Cooking out of necessity
Gadsden, born March 20, 1930, grew up working in restaurants, making her way through the ranks, from bus girl, to waitress, to cook.
She was a mother of nine and told Southern Living Magazine in 2020 that she learned to cook out of necessity because she had to put food on the table.
Her cooking attracted food-loving tourists from all over the country and kept locals coming back for more. A guestbook at the restaurant gave patrons a chance to leave their praise behind. Her fried chicken was the most popular item on the menu.
“They come to get the chicken — chicken, chicken,” Gadsden said in her oral history interview.
She also served up other Southern staples: mac and cheese, collard greens, fish, pork chops, lima beans, okra soup, cornbread, rice and bread pudding.
“I didn’t eat at Martha Lou’s often but when I did, not only was it so good, but I’d have to go home and take a nap!” wrote state Sen. Marlon Kimpson, D-Charleston, in a tweet after learning of her death. “Rest In Peace, Martha Lou. You have left an incredible footprint on the culinary scene in the Lowcountry.”

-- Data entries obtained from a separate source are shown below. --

atoms): 37 s on 16 vCPUs (AMD EPYC).", "HSE06-D3(BJ) single point of a molecule in the DFT code, with a search for lower electronic states (57 atoms): 13 s on one H200.", "ωB97M-V single point of a molecule in the DFT code, with a search for lower electronic states (57 atoms): 29 s on one H200.", "rev-vdW-DF2 single point of a molecule in the DFT code, with a search for lower electronic states, 2 runs (15 atoms): 32 to 34 s each on 8 vCPUs (Intel Xeon).", "optB88-vdW single point of a molecule in the DFT code, with a search for lower electronic states, 2 runs (15 atoms): 32 to 35 s each on 8 vCPUs (Intel Xeon).", "HSE06-D3(BJ) single point of a molecule in the DFT code, with a search for lower electronic states, 2 runs (15 atoms): 41 to 46 s each on 8 vCPUs (Intel Xeon).", "ωB97M-V single point of a molecule in the DFT code, with a search for lower electronic states, 2 runs (15 atoms): 90 to 108 s each on 8 vCPUs (Intel Xeon).", "rev-vdW-DF2 single point, with a search for lower electronic states, 4 runs (150 to 207 atoms): 41 to 96 s each on 16 vCPUs (AMD EPYC, Intel Xeon).", "optB88-vdW single point, with a search for lower electronic states, 4 runs (150 to 207 atoms): 40 to 177 s each on 16 vCPUs (AMD EPYC, Intel Xeon).", "HSE06-D3(BJ) single point, with a search for lower electronic states (150 atoms): 17 s on one H200.", "ωB97M-V single point, with a search for lower electronic states (150 atoms): 26 s on one H200.", "rev-vdW-DF2 single points on 4 structures in the DFT code, with a search for lower electronic states (207 atoms): 657 s on 16 vCPUs (Intel Xeon).", "optB88-vdW single points on 4 structures in the DFT code, with a search for lower electronic states (207 atoms): 278 s on 16 vCPUs (AMD EPYC).", "HSE06-D3(BJ) single points on 4 structures in the DFT code, with a search for lower electronic states (207 atoms): 2,350 s on 16 vCPUs (Intel Xeon).", "ωB97M-V single points on 4 structures in the DFT code, with a search for lower electronic states (207 atoms): 10,482 s on 16 vCPUs (Intel Xeon).", "search for the lowest product with the learned potential PET-MAD and D3(BJ) (207 atoms): 1,199 s on 16 vCPUs (Intel Xeon).", "r²SCAN+rVV10 search near a path's top in the DFT code, with the learned potential PET-MAD choosing the steps (207 atoms): 825 s on 16 vCPUs (AMD EPYC).", "HSE06-D3(BJ) single point, with a search for lower electronic states, 3 runs (192 to 207 atoms): 274 to 857 s each on 16 vCPUs (AMD EPYC, Intel Xeon).", "ωB97M-V single point, with a search for lower electronic states (207 atoms): 759 s on 16 vCPUs (AMD EPYC).", "a run of the DFT code that needed more memory, 2 runs (192 to 207 atoms): 768 to 892 s each on 16 vCPUs (AMD EPYC).", "ωB97M-V single point, with a search for lower electronic states, 2 runs (192 to 207 atoms): 591 to 1,407 s each on 32 vCPUs (AMD EPYC, Intel Xeon).", "r²SCAN+rVV10 force constants by finite differences in the DFT code, 35 runs (57 to 207 atoms): 133 to 2,307 s each on 16 vCPUs (AMD EPYC, Intel Xeon).", "r²SCAN+rVV10 force constants by finite differences in the DFT code (15 atoms): 720 s on 8 vCPUs (Intel Xeon)."]}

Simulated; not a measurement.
{"formula": "PrHI2", "space_group": "R3m", "property": "effective masses", "method": {"name": "r²SCAN+rVV10 without spin–orbit coupling or phonons, as the bare bands' conductivity masses, averaged over each edge's carriers at 300 K", "program": "Our DFT code and BoltzTraP2 26.3.1", "known_error": "We have no test with 4f electrons in the core, and in our tests against HSE06 with spin–orbit coupling, r²SCAN's mean masses were 8% off for the electrons of 12 semiconductors and 13% off for the holes of nine, which were mostly too light."}, "notes": ["A carrier's mass is the harmonic mean over directions.", "The distance to the next band is the least at one k-point, among the states within 0.1 eV of the edge.", "Spin–orbit coupling on its heavy atoms can change the masses markedly.", "Real 4f levels, which are left out, can lie within the gap, and then take the place of a band edge.", "Coordinates of k are in the reciprocal axes of the conventional cell.", "The remaining notes are on the crystal's structure and ground state.", "Pr is calculated as trivalent, with its 4f electrons held in the core, so their moment and levels are left out. Its PAW file is pslibrary's, regenerated with an added f projector that was set by agreement with VASP.", "The gap in r²SCAN+rVV10 is usually too narrow, but the 4f levels that are left out, above all Pr's and Tb's, can really lie inside a wide gap, and make the real one narrower still.", "With spin–orbit coupling a gap in r²SCAN+rVV10 is usually too narrow, so it needn't be nearer the real one than the gap without.", "The ground state's values with spin–orbit coupling are our DFT code's without it, plus the changes that VASP finds in r²SCAN, since our DFT code can't add it with our PAW files that hold 4f electrons in the core."], "caution": "The crystal's structure or ground state is in some doubt; see the notes after the results.", "values": {"electron_mass_mₑ": 0.89, "electron_masses_by_direction_mₑ": {"in the ab plane": 1.2, "along c": 0.57}, "electron_density_of_states_mass_mₑ": 3.4, "effective_density_of_conduction_states_at_300_K_per_cm3": 1.6e+20, "conduction_bottom_at": "near k = (0.13, 0.12, 0)", "distance_to_the_next_conduction_band_eV": 0.43, "hole_mass_mₑ": 1.1, "hole_masses_by_direction_mₑ": {"in the ab plane": 1.2, "along c": 0.98}, "hole_density_of_states_mass_mₑ": 1.4, "effective_density_of_valence_states_at_300_K_per_cm3": 4.3e+19, "valence_top_at": "zone-boundary point k = (0, 0, 1.5)", "distance_to_the_next_valence_band_eV": 0.4}, "structure": {"cell": {"a": 4.147, "c": 23.381}, "sites": [["Pr", "3a", 0, 0, 0], ["H", "3a", 0, 0, 0.3333], ["I", "3a", 0, 0, 0.5736], ["I", "3a", 0, 0, 0.7597]], "relaxed_in": "r²SCAN+rVV10", "starting_structure": "a calculated one from the Open Quantum Materials Database"}, "ground_state": {"method": "r²SCAN+rVV10", "program": "our DFT code", "energy_above_hull_meV_per_atom": 0, "magnetic_order_without_4f_moments": "none"}, "notes_on_the_results": {"notes": ["The remaining notes are on the crystal's structure and ground state.", "The ground state's band edges weren't searched for again with spin–orbit coupling, so its gap with that may be too wide."]}, "run_times": {"this_property": ["Our DFT code, r²SCAN+rVV10 single point with band energies, 6 runs (4 atoms, 100 k-points): from 8 s (bands at 1 k-point) to 30 s (bands at 320 k-points) on 4 vCPUs (Intel Xeon), summing to 2.2 min.", "BoltzTraP2, band interpolation and Boltzmann transport (4 atoms, 6 bands, 463 irreducible k-points): 6 s on 4 vCPUs (Intel Xeon).", "Together these used 9.2 vCPU-minutes."]}}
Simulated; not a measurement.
{"film": "amorphous In–Ga–Zn oxide (In:Ga:Zn = 5:1:3)", "defect": "a proton", "series": "Protons in whole cells of amorphous In–Ga–Zn oxides, from film to film", "method": "Plane-wave PAW DFT in our DFT code, at the one k-point (¼, ¼, ¼) and at the film's own fixed lattice. r²SCAN found the structures, with the middle of a smooth cutoff at 330 eV in the searches and then at 540 eV. HSE06, DD-PBE0 and HISS are single points at those structures, at 510 eV. DD-PBE0 has 1/ε∞ = 0.255 of exact exchange, by the film's calculated ε∞, and HISS is a double range-separated hybrid. An even number of electrons was relaxed without spin, and then tested for a lower magnetic state in r²SCAN, but not in the hybrids. \"HSE06, relaxed\" has each structure converged again in HSE06. The search alone was at the k-point (½, ½, ½). A site is named by the metals about its O in the perfect film. The proton was relaxed from three starts on every O, and from more on the lower ones, with no anneal of the film. The hydride was relaxed in holes throughout the cell, and again about the lowest. A minimum or a hop wasn't kept if its atoms that move over 0.5 Å are 20 or more, and form a chain across the cell, and so join their own images. A glass can relax for good when it's disturbed. So at low or limiting minima the defect was undone and the film relaxed, and any gain of over 0.05 eV was added back there, and at each minimum that is nearer to that film than to the first. That test can miss a gain, so a low site may still owe some of its depth to one. It can also find a gain that a form hadn't taken, which puts that form too high. At −1, H was also searched throughout the cell as a hydroxyl beside two electrons that metals trap, mostly by drawing two metals together as the O between them made way. That search was at (¼, ¼, ¼), and passed over any form whose undoing left the glass itself lower. Each such form has its own correction for images. It had no hops, so how fast it arises is unknown. The table's energies are r²SCAN single points at 540 eV on the search's structures. An O's lowest minimum may also be one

Gadsden prepared some of her restaurant food the day before service, she said, and then would cook for the next day’s menu as customers began coming in for lunch.
“The meat is the only thing we don’t cook right away. We cook the meat to-order and make sure that everybody got some nice hot meat,” Gadsden said.
Asked what she loved most about running a restaurant during the oral history interview Gadsden replied, “Independence.”
“I like what I do, and I do what I like and if I didn’t like it, it would be a drudgery, but I like it,” she said. “I don’t never get up in the morning and say, ‘Oh, Lord, I don’t know what today going to be.’ I get up with a meaningful attitude. I’m ready to go — ready to go. As long as I can go, I’m going.”